Report back each line of the records that contains the string "transmission".

[Stored data]

[Start of Attachment]

an extra Zn atom in organosilicate glass (SiCOH) with one methyl group to each Si, charge +2, mean over cells' lowest sites | DFT-r2SCAN (remark: this method missed its lab check; the glass is a bond-switching model) | nearest-neighbor distance of Zn: 1.97 angstrom
interstitial Zn atom in organosilicate glass (SiCOH) with 25% CH₂ bridges, for q = +1, averaged over cells with only the lowest-energy site of each counted | DFT-r2SCAN (remark: this method missed its lab check; the glass is a bond-switching model) | nearest-neighbor distance of Zn: 2.11 angstrom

First-principles data

Zn4TcN5 [I-4]
functional: HSE
calculated energy gap: 1.97 eV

r2SCAN+rVV10 gives the HfC(100) [Fm-3m]/Cu3Al(001) [Pmmn] interface a work of interfacial separation of 2.43 J/m2, a shortest distance across the interface of 1.98 angstrom and a contact potential difference of -0.35 eV.
r2SCAN+rVV10 with HSE06 band edges gives P4/nmm SrHBr(001) on I-42d ZnSnAs2(100) a valence band offset ΔEv (positive if lower in ZnSnAs2) of -2.45 eV and a conduction band offset ΔEc (positive if lower in ZnSnAs2) of 1.68 eV.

- Mg4PBr5 (space group P-62m): PBE0@PBE calculated smallest direct gap 3.830 eV
- ZrO2 (space group P42/nmc), (100) surface, 3.6 Å film: optB88-vdW calculated smallest direct gap 3.598 eV [measured: ZrO2 (tetragonal, P42/nmc): smallest direct gap = 5.87 eV (film, nanostructure, 5 nm layers in Al2O3 nanolaminate, Al2O3 absorption subtracted, optical transmission and reflection)]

DFT results

We ran PBE on Zr₇C₃N₄ in C2/m (biaxially strained by +1.6% in the (001) plane) and found that its density of states within about 0.4 eV of the Fermi level is 0.275 states/eV per atom, its energy relative to the unstrained cell is 9.647 meV/atom and its mean in-plane stress, positive in tension is 7.669 GPa. As measured, unstrained ZnTe (F-43m) has a volume of 28.22 Å³/atom (diffraction). We ran PET-OMat-S (machine-learned potential) on ZnTe in F-43m (+0.5% biaxial strain in the (110) plane) and found that its volume is 30 Å³ per atom. Experiment gives unstrained GeBi2Te4 (R-3m) a band gap of 0.18 eV. We ran HSE06 on GeBi2Te4 in R-3m (-1% biaxial strain in the (0001) plane) and found that its calculated band gap is 1.0 eV. When B2 ruthenium monoaluminide (ε_[001] = +1.6%, uniaxial) is calculated with revPBE, the lowest optical phonon at the zone centre (negative if imaginary) is 299.6 cm⁻¹.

{"compound": "monoclinic Cs₂Y₂PuS₆ (cesium yttrium plutonium sulfide)", "space_group": "C2/m", "method": "r2SCAN+rVV10", "shortest Pu–S distance [Å]": 2.70, "shortest Y–S distance [Å]": 2.74, "shortest Cs–S distance [Å]": 3.49}
{"compound": "orthorhombic Rb₂OsBr₂Cl₄", "space_group": "Fmmm", "method": "r2SCAN+rVV10", "shortest Os–Cl distance [Å]": 2.31, "shortest Os–Br distance [Å]": 2.50, "shortest Rb–Cl distance [Å]": 3.51}
{"compound": "triclinic K₄CoP₂S₈", "space_group": "P1̄", "method": "r2SCAN+rVV10", "shortest P–S distance [Å]": 2.01, "shortest Co–S distance [Å]": 2.23, "shortest K–S distance [Å]": 3.09}
{"compound": "tetragonal KBaAg₂Te₄ (potassium barium silver telluride)", "space_group": "I4mm", "method": "r2SCAN+rVV10", "shortest Ag–Te distance [Å]": 2.83, "Te–Te nearest-neighbor distance [Å]": 3.20, "shortest Ba–Te distance [Å]": 3.45, "shortest K–Te distance [Å]": 3.50}
{"compound": "monoclinic Fr₃GeS₃", "space_group": "C2/m", "method": "r2SCAN+rVV10", "shortest Ge–S distance [Å]": 2.24, "shortest Fr–S distance [Å]": 3.51}
{"compound": "LaIrAs2", "space_group": "Cmcm", "method": "r²SCAN", "shortest Ir–As distance [Å]": 2.46, "shortest La–As distance [Å]": 3.18}
{"compound": "MgCo4In", "space_group": "F-43m", "method": "r²SCAN", "Co–Co nearest-neighbor distance [Å]": 2.43, "shortest Co–In distance [Å]": 2.86, "shortest Mg–Co distance [Å]": 2.86}
{"compound": "PbCuF4", "space_group": "I4/mcm", "method": "r2SCAN+U", "shortest Cu–F distance [Å]": 1.90, "shortest Pb–F distance [Å]": 2.54}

Simulation summary

r2SCAN+D3(BJ) predicts that orthorhombic Al<sub>2</sub>PAsO<sub>8</sub> in Cmmm, #65 has an ε<sub>s</sub> of 11.
DFT-PBEsol predicts that CdZnSe2 in P-4m2 (-1% biaxial strain in the (001) plane) (remark: doubtful) has an ε<sub>s</sub> of 12.
DFT-PBEsol gives KZn2AlS4 in I-42m an ε<sub>s</sub> of 9.
DFT-PBEsol predicts that tetragonal strontium tin nitride (SrSnN<sub>2</sub>) in I-42d, #122 (remark: doubtful) has an ε<sub>s</sub> of 16.
DFT-r2SCAN gives rhombohedral magnesium gallium hafnium oxide (MgGa<sub>2</sub>HfO<sub>6</sub>) in R3, #146 (+1.2% uniaxial strain parallel to [11-20]) an ε<sub>s</sub> of 15.
DFT-r2SCAN gives trigonal cesium lithium gallium chloride (Cs<sub>2</sub>LiGaCl<sub>6</sub>) in P-3m1, #164 an ε<sub>s</sub> of 7.
DFT-PBEsol predicts that cubic BaRaZrSnO<sub>6</sub> in F-43m, #216 has an ε<sub>s</sub> of 26.
DFT-PBEsol gives BeAl2Te2Se2 in P1 an ε<sub>s</sub> of 10.
DFT-r2SCAN gives tetragonal cadmium selenide (CdSe) in P4<sub>2</sub>/mnm, #136 (remark: doubtful) an ε<sub>s</sub> of 9. Experimentally, CdSe (wurtzite, P63mc) has a static permittivity of 10.6 (300 K).
r2SCAN+D4 gives trigonal BaP<sub>2</sub>O<sub>6</sub> in P-31m, #162 an ε<sub>s</sub> of 10.
DFT-PBEsol gives monoclinic K<sub>2</sub>CdSiS<sub>3</sub>Te in Cm, #8 an ε<sub>s</sub> of 9.
DFT-PBEsol predicts that tetragonal GeSiC<sub>2</sub> in P-4m2, #115 (at a pressure of 4 GPa) has an ε<sub>s</sub> of 11.
r2SCAN+D3(BJ) gives ZnSnF6 in P312 an ε<sub>s</sub> of 6.
DFT-r2SCAN predicts that monoclinic Ba<sub>2</sub>CdB<sub>2</sub>O<sub>6</sub> in C2/m, #12 (+3% uniaxial strain parallel to [010]) has an ε<sub>s</sub> of 13.
DFT-r2SCAN gives InAl3PAs3 in Pmm2 (-1% uniaxial strain along [010]) an ε<sub>s</sub> of 11.
DFT-r2SCAN predicts that tetragonal Sc<sub>2</sub>ZnGeN<sub>4</sub> in I-4, #82 (+1.6% biaxial strain parallel to (110)) has an ε<sub>s</sub> of 12.
DFT-PBEsol gives tetragonal Cs<sub>2</sub>SbO<sub>3</sub>F in I4mm, #107 an ε<sub>s</sub> of 11.
DFT-PBEsol gives rhombohedral lutetium indium sulfide (Lu<sub>3</sub>InS<sub>6</sub>) in R3, #146 an ε<sub>s</sub> of 18.
DFT-PBEsol predicts that trigonal scandium gallium aluminum nitride (Sc<sub>2</sub>GaAl<sub>3</sub>N<sub>6</sub>) in P3m1, #156 has an ε<sub>s</sub> of 32.
DFT-PBEsol predicts that rhombohedral scandium indium aluminum nitride (Sc<sub>3</sub>In<sub>2</sub>Al<sub>2</sub>N<sub>7</sub>) in R-3m, #166 (remark: doubtful) has an ε<sub>s</sub> of 37.
PBEsol+U predicts that monoclinic indium gallium vanadium oxide (InGaV<sub>2</sub>O<sub>8</sub>) in C2/m, #12 has an ε<sub>s</sub> of 10.
DFT-PBEsol predicts that K2CaMg2Te4 in C2/m has an ε<sub>s</sub> of 11.
DFT-PBEsol predicts that tetragonal cesium magnesium antimonide (CsMgSb) in P4/nmm, #129 (remark: doubtful) has an ε<sub>s</sub> of 13.
r2SCAN+D3(BJ) predicts that Rb2KTcO4 in I-4 has an ε<sub>s</sub> of 8.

{"formula": "nevskite (BiSe)", "sg": "P-3m1", "case": "Cl substituting for Se (site 1 of 3), 1 in 18", "xc": "PET-OMat-S+D3(BJ) (machine-learned potential)", "substitution energy E_sub [eV]": -0.42}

First-principles data

## Pt4S6SeTe (P3m1), neutral S vacancy (site 2 of 6), 36-atom cell
r2SCAN+D3(BJ) results
density of states within about 0.4 eV of the Fermi level: 0.208 states/eV per atom

## Cr12PdRh3 (Fm-3)
revTPSS results
remark: doubtful: it includes the strain energy of another functional's geometry
energy of formation: 0.15 eV/atom

## Ru (elemental ruthenium)
WC results
density of states within about 0.4 eV of the Fermi level: 0.821 states/eV per atom

## K2NbCl6 (potassium hexachloroniobate(IV)) (P4/mnc)
r2SCAN+D3(BJ)-ATM results
density of states within about 0.4 eV of the Fermi level: 0.808 states/eV per atom

## In7P3As3Sb (Imm2), neutral In vacancy (site 5 of 7), 28-atom cell, from the pure elements
PET-OMAD-S (machine-learned potential) results
defect formation energy: 3.68 eV

## gurimite (barium orthovanadate), Ge incorporated on the vanadium sublattice, 1 in 8
MS-PBEl results
remark: doubtful: it includes the strain energy of another functional's geometry
substitution energy: 5.30 eV

## MgCd3Se2Te2 (P3m1)
DFT-r2SCAN results
lattice constant a: 4.466 Å
lattice constant c: 29.17 Å

## Cs2TaVCl12 (P2/m)
sX-LDA results
theoretical band gap: 2.08 eV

Calculated properties

Formula, Symmetry, Method, Reuss bulk modulus at 300 K by PBEsol [GPa]
monoclinic Y4Cr2NbSbO14, "C2, monoclinic", "PBEsol, Reuss's bound at 300 K", 170.6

ZnCdSi2As4 (C2) by HSE06 hybrid DFT → calculated density 4.866 g/cm^3, mean distance to the closest neighbouring atom 2.409 Å, average nearest-neighbor distance around Zn (CN = 4) 2.496 Å, average nearest-neighbor distance around Cd (CN = 4) 2.617 Å
CaZn2Bi2 (P-3m1), (10-11) face, 3.5 Å film by HSE06 hybrid DFT (remark: doubtful: it includes the strain energy of another functional's geometry) → surface energy γ 0.4 J m-2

Hf2VS6 (space group R-3), -3% biaxial strain in the (0001) plane; r2SCAN+D3(BJ); magnetic moment 0.11 μB/atom
orthorhombic Fe₆NiPt₅ (space group #71), -1% biaxial strain in the (100) plane; r²SCAN; magnetic moment 1.79 μB/atom
RbCrTeO6 (space group P312), at 15 GPa; vdW-DF2; magnetic moment 0.11 μB/atom
rhombohedral CsF₆Ir (space group #166), -0.75% uniaxial strain along [0001]; r²SCAN; magnetic moment 0.25 μB/atom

First-principles data

With GLLB-SC, we obtain for SrMgZn2H4F4 in Cmmm a calculated band gap of 5.9 eV.
With PBEsol+D3(BJ), we obtain for Cu2Ga2SeTe3 in C2 (-2.4% equibiaxial strain in (001)) a calculated band gap of 0.3 eV.
With hybrid DFT (HSE06), we obtain for IrPt4Al5 in P4/m a calculated band gap of 0.0 eV.
Calculations on gold silicide (Au3Si) in Pmm2 with hybrid DFT (HSE06) yield a calculated band gap of 0.0 eV.
With hybrid DFT (HSE06), we obtain for FeC2N2Se2 in C2/m (remark: not the ground state) a calculated band gap of 2.5 eV.
Calculations on Ru2Rh4In5Ga intermetallic in I4mm with r2SCAN+rVV10 yield a calculated band gap of 0.0 eV.
Calculations on Nb3W5 intermetallic in Im-3m (using the V3W5 cell parameters) with hybrid DFT (HSE06) yield a calculated band gap of 0.0 eV.
Calculations on Al3P2As in I-4m2 (+0.5% equibiaxial strain in (001)) with DFT-PBEsol yield a calculated band gap of 1.4 eV.
Calculations on HfSe2 in R-3m (at 4 GPa) with sX-LDA yield a calculated band gap of 0.2 eV. Experimentally, HfSe2 (P-3m1) at ambient pressure has a band gap of 1.1 eV.
With DFT (r2SCAN), we obtain for NaBO2 in Cmc2_1 (-3% strain applied along the [010] axis) a calculated band gap of 4.7 eV.
With vdW-DF-C09, we obtain for Mn3FeAl4 in P4/mmm a calculated band gap of 0.0 eV.
With DFT (r2SCAN), we obtain for WRu3N4 in Pmm2 a calculated band gap of 0.0 eV.
With r2SCAN0, we obtain for K5H4F in R-3m (under +1.2% shear between [0001] and [11-20]) a calculated band gap of 5.5 eV.
Calculations on chalcostibite CuSbS2 (+3.6% [100] uniaxial strain, lateral dimensions fixed) with hybrid DFT (HSE06) yield a calculated band gap of 1.6 eV. In the lab, unstrained CuSbS2 (Pnma) shows a band gap of 1.4 eV (powder, diffuse reflectance).
With hybrid DFT (HSE06), we obtain for InGaBi2 intermetallic in P3m1 a calculated band gap of 0.0 eV.
Calculations on cadmium zinc oxide (Cd2Zn3O5) in I-4m2 with r2SCAN+rVV10 yield a calculated band gap of 0.4 eV. Experiment gives Cd0.4Zn0.6O (alloy, wurtzite, P63mc) an optical gap of 2.95 eV (direct, electrodeposited polycrystalline film, optical transmission).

DFT results

Compound & Space group & System & Functional & Result & measured \\
\hline
MgO & Fm$\bar{3}$m, cubic & (111)-plane biaxial strain: -1.2% & PBEsol & hole effective mass m$_h$* harmonically averaged over directions 0.848 m0; G$_{VRH}$ 132.3 GPa; polycrystalline Young's modulus (Hill) 315.4 GPa; E(ε) − E(0) 3.402 meV/atom; average in-plane stress (σ$_{xx}$ + σ$_{yy}$)/2 (tensile > 0) -4.911 GPa & MgO (Fm-3m): Young's modulus 310 GPa (at room temperature, on a single crystal); unstrained MgO (periclase, Fm-3m): shear modulus 130.3 GPa (298 K) \\
HgCd$_2$SSe$_2$ & I$\bar{4}$m2, tetragonal & - & r2SCAN & hole effective mass m$_h$* harmonically averaged over directions 0.159 m0 & - \\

[End of Attachment]

* SOLUTION TO THE EXERCISE
- ZrO2 (space group P42/nmc), (100) surface, 3.6 Å film: optB88-vdW calculated smallest direct gap 3.598 eV [measured: ZrO2 (tetragonal, P42/nmc): smallest direct gap = 5.87 eV (film, nanostructure, 5 nm layers in Al2O3 nanolaminate, Al2O3 absorption subtracted, optical transmission and reflection)]
Calculations on cadmium zinc oxide (Cd2Zn3O5) in I-4m2 with r2SCAN+rVV10 yield a calculated band gap of 0.4 eV. Experiment gives Cd0.4Zn0.6O (alloy, wurtzite, P63mc) an optical gap of 2.95 eV (direct, electrodeposited polycrystalline film, optical transmission).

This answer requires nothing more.